Integrating modern smart technologies into older buildings comes with a host of challenges that you must overcome. Aged building materials, floor layouts, and a lack of cable pathways can make building modernization projects more challenging compared to contemporary counterparts. Let’s look at some common legacy smart building integration issues and provide some tips on how to solve them.
Insufficient cable paths and telecom room space. Making a building “smart” requires a unified wired and wireless network, on top of which smart building hardware and software will be deployed. Modern building designers have accounted for this network deployment need and include ample vertical and horizontal cable paths as well as telecommunications rooms that are strategically spaced to adhere to Ethernet cable distance limitations. Older buildings built in pre-network and internet times, on the other hand, do not have these well-planned cable paths or spaces.
A lack of sufficient cable passage and telecom rooms can prevent portions of a building from connecting to a centralized LAN. There are, however, some creative ways to address this problem. The first is to redesign some of the internals of the building so that cabling can be run to challenging locations and network switches can be deployed in those areas to serve users and smart building IoT components. Additionally, long-reach fiber-optic cabling can be run as an alternative to copper, which commonly has a distance limitation of 100 meters. Finally, point-to-point wireless as a network backhaul can be strategically deployed to interconnect parts of a building without the need for any cabling at all.
Building materials hinder wireless signal propagation. Brick, concrete and plaster walls, thick metal/wood doors, ceramic tiling and metal machinery are commonly found within older buildings. These materials can significantly obstruct WiFi signal propagation.
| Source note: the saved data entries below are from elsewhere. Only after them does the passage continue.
First-principles data

## C4H20B4Cl2N2O6 [P-1], +1.6% uniaxial deformation along [010]
GW (G0W0 from r2SCAN) results
computed VBM–CBM gap: 7.17 eV

## LiSb3O8 [P21/c]
HSE06 results
computed VBM–CBM gap: 3.11 eV

## BaSrNH [Cm], +2% (010) biaxial strain
mBJ results
computed VBM–CBM gap: 2.75 eV

## C2H3P [Cmc2_1]
HSE06+D3 results
computed VBM–CBM gap: 4.68 eV

## Hf2SnGeO8 [Pmmm]
r2SCAN0 results
computed VBM–CBM gap: 4.85 eV

## V3W6Mo2 [C2/m]
r2SCAN results
computed VBM–CBM gap: 0.00 eV

## Hf2WAl2Ga [C2/m]
r2SCAN results
computed VBM–CBM gap: 0.00 eV

## Pb4SnSe2Te3 [Imm2]
HSE06 results
computed VBM–CBM gap: 0.70 eV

In environments like this, a thorough WiFi site survey should be performed both pre- and post-WiFi deployment. In many cases, WiFi access points (APs) will have to be positioned closer together to account for the shorter distance an access point can transmit and receive the wireless signal. The key is to identify areas where signal will be blocked and provide additional APs on the other side of those obstructions to account for this lack of propagation.
Lack of cabling/conduit between buildings. When dealing with a campus consisting of multiple older buildings, a lack of conduit between them can prevent property owners from interconnecting all the buildings onto a single LAN. While trenching and running copper or fiber cabling may be possible, this method can get expensive, and in some cases, is nearly impossible to achieve. In these situations, point-to-point wireless shots between buildings may suffice for backbone connectivity. For example, enterprise-grade point-to-point WiFi equipment can transmit and receive at multi-gigabit speeds with wire-like low latency. In many situations, this will be more than enough uplink bandwidth capacity for years to come.
Buildings with old/out-of-spec cabling. Believe it or not, there are plenty of older buildings with Category 5 or even Category 3 cabling run throughout. This type of cabling was not designed to transmit or receive data at today’s speeds. The obvious solution to this problem is to extract the outdated cabling and replace it on a one-to-one basis with new cabling that is rated Category 6A or higher. However, keep in mind that WiFi technologies have gotten to the point where speed and latency numbers meet or exceed some copper Ethernet capabilities. Thus, owners of aging buildings could save tremendous amounts of time and money by repulling only the cabling that’s absolutely required while leveraging WiFi for everything else. Keep in mind that wireless is a far more flexible access-layer medium that, if professionally deployed and managed, can be just as fast and reliable as wired counterparts.